Art Market

Works by Emily Mae Smith and Portia Zvavahera achieved new auction records at Phillips.

Justin Kamp
Oct 21, 2020 9:23PM, via Phillips

Emily Mae Smith's Alien Shores, 2018. Courtesy Phillips.

Phillips’s 20th century and contemporary evening sale closed in London on Tuesday, achieving a total of £26.3 million ($34 million). 36 out of 38 lots sold, for a sell-through rate of 95 percent by lot. The auction was led with works by Georg Baselitz, George Condo, and Jean-Michel Basquiat, and saw new auction records for Emily Mae Smith and Portia Zvavahera.

Baselitz’s haunting portrait Das letzte Selbstbildnis I (1982) notched the highest price of the evening, selling for £4.9 million ($6.4 million), squarely within its estimate of £4.7 million—6 million ($6 million—7.7 million). It was followed by another fiery large-scale portrait, Condo’s The Age of Reason (2010), which sold for £2.2 million ($2.9 million). Basquiat’s indexical Untitled (Pestus)(1982) sold for £2.2 million ($2.8 million). The rest of the top ten was rounded out by artists including Keith Haring, Andy Warhol, Banksy, and Sean Scully, with only Banksy and Scully beating the high estimates for their work.

The sale also saw a number of new auction records. Smith’s surreal 2018 painting Alien Shores more than quadrupled its high estimate of £60,000 ($77,800) to sell for £277,200 ($359,300), nearly doubling her previous record of $187,500, set at Christie’s New York in July. The Zimbabwean artist Zvavahera’s dreamlike ink-and-oil work Arising from the Unknown (2019) sold for £163,800 ($212,300), beating her previous record of ZAR$352,780 ($21,100) by a factor of 10.

According to Artsy data, inquiries on works by all three artists on the platform are on track to double this year. Demand for works by Smith have seen a particularly dramatic surge on Artsy, with the number of inquiries thus far this year already more than 13 times what they were two years ago.

Other significant sales include works by Salman Toor and Otis Kwame Kye Quaicoe, both of whom saw their secondary market debut this year. Toor’s Aashiana (Hearth and Home) (2012) beat its high estimate of £50,000 ($64,800) to sell for £138,600 ($179,600), while Quaicoe’s 2019 portrait Black Stripes on White tripled its high estimate of £30,000 ($38,800) to sell for £94,500 ($122,500). Dana Schutz’s satirical Trump Descending an Escalator (2017) also beat its high estimate of £580,000 ($751,800), selling for £688,000 ($891,800).
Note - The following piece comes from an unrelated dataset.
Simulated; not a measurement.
{"formula": "MgFeSn4", "space_group": "I4/mcm", "property": "electric field gradients and quadrupole couplings", "method": {"name": "r²SCAN", "program": "dft", "known_error": "In our tests on 74 crystals, none a known magnet or with a U, 83 quadrupole couplings lay typically 10% from the measured ones, but small ones can be far off, and in four salts with nearly degenerate d orbitals Fe's Mössbauer splittings were mostly 1.6 to 3 times too large."}, "notes": ["The gradients are for atoms at rest. Vzz is the tensor's principal value of largest size. A coupling is the size of eQVzz/h, for the isotope's tabulated quadrupole moment Q (Stone, IAEA, INDC(NDS)-0833, 2021).", "Spin–orbit coupling is left out, which can move the gradients at and beside Sn. In our tests it moved some heavy elements' by next to nothing, and Bi's in Bi₂Se₃ by over half.", "The gradients are those of the magnetic state, whose order, uneven filling of the orbitals or slight distortion can give a site a gradient or an asymmetry that the structure's symmetry forbids. Where it makes a site's atoms differ, the largest is given. An NQR line leaves out the hyperfine field of that order, which would split it.", "The remaining notes are on the crystal's structure and ground state.", "r²SCAN puts the magnetic metals Cr, Fe and Co too low in energy beside many of their compounds, so one that has been made can seem unstable, most of all where that element is among its competing phases. r²SCAN puts grey tin, the reference for Sn, about 0.1 eV per atom too far below white tin, the metal (against the real difference in Mehl et al., arXiv:2010.07168). So a metal's formation energy can be about 0.1 eV too high for each Sn atom, as our fit to measured intermetallics also finds, with a wide scatter. That changes its energy above the hull only where elemental Sn is a competing phase.", "r²SCAN can give a metal moments that are too large, or that the real one lacks, and can choose the wrong order."], "caution": "Some of these results are doubtful; see the notes after them.", "values": {"sites": {"Mg": {"Vzz_1e21_V_per_m2": -1.45, "asymmetry": 0.0, "Vzz_axis": "along c (towards a neighbouring Fe)", "isotope": "25Mg", "quadrupole_coupling_size_MHz": 6.99, "highest_NQR_line_MHz": 2.1}, "Fe": {"Vzz_1e21_V_per_m2": null}, "Sn": {"Vzz_1e21_V_per_m2": -10.8, "asymmetry": 0.43}}}, "structure": {"cell": {"a": 6.782, "c": 11.55}, "sites": [["Mg", "4c", 0, 0, 0], ["Fe", "4a", 0, 0, 0.25], ["Sn", "16l", 0.1578, 0.6578, 0.1408]], "relaxed_in": "r²SCAN", "starting_structure": "a calculated one, made by putting other elements into a structure from the Materials Project or the Crystallography Open Database and relaxing it with the learned potential PET-OMat"}, "ground_state": {"method": "r²SCAN", "program": "dft", "energy_above_hull_meV_per_atom": 141, "magnetic_order": "antiferromagnetic"}, "notes_on_the_results": {"notes": ["In 10²¹ V/m², Vzz comes out as −0.4 (asymmetry 0.00) at Fe. That isn't given as a value, since it changes much with the k-points.", "At Sn, a coarser mesh of k-points may change the gradient by up to a quarter, or by 0.04 × 10²¹ V/m² where it is small."]}, "run_times": {"this_property": ["r²SCAN single point with electric field gradients, 2 runs (12 atoms, spin-polarised): 66 s (432 k-points) and 85 s (800 k-points) on 16 vCPUs (AMD EPYC)."]}}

Kate Bryan, Phillips’s head of 20th Century and contemporary art evening sale, said in a statement:

Stepping away from traditions, our purpose-built saleroom in London brought us ever-closer to our growing community of collectors, with 35 countries participating and notably strong online bidding activity from across Asia. We took great pride in offering works of exceptional provenance, including Georg Baselitz’s Das letzte Selbstbildnis I from the Collection of Marcel Brient, which achieved the third highest price for the artist at auction. Choosing the right artists is key and we saw the sale open with a great depth of bidding for the front run of highly sought-after names, resulting in world auction records for Emily Mae Smith and Portia Zvavahera. Titus Kaphar’s Alternate Endings sold to an online bidder in Japan for eight times the estimate.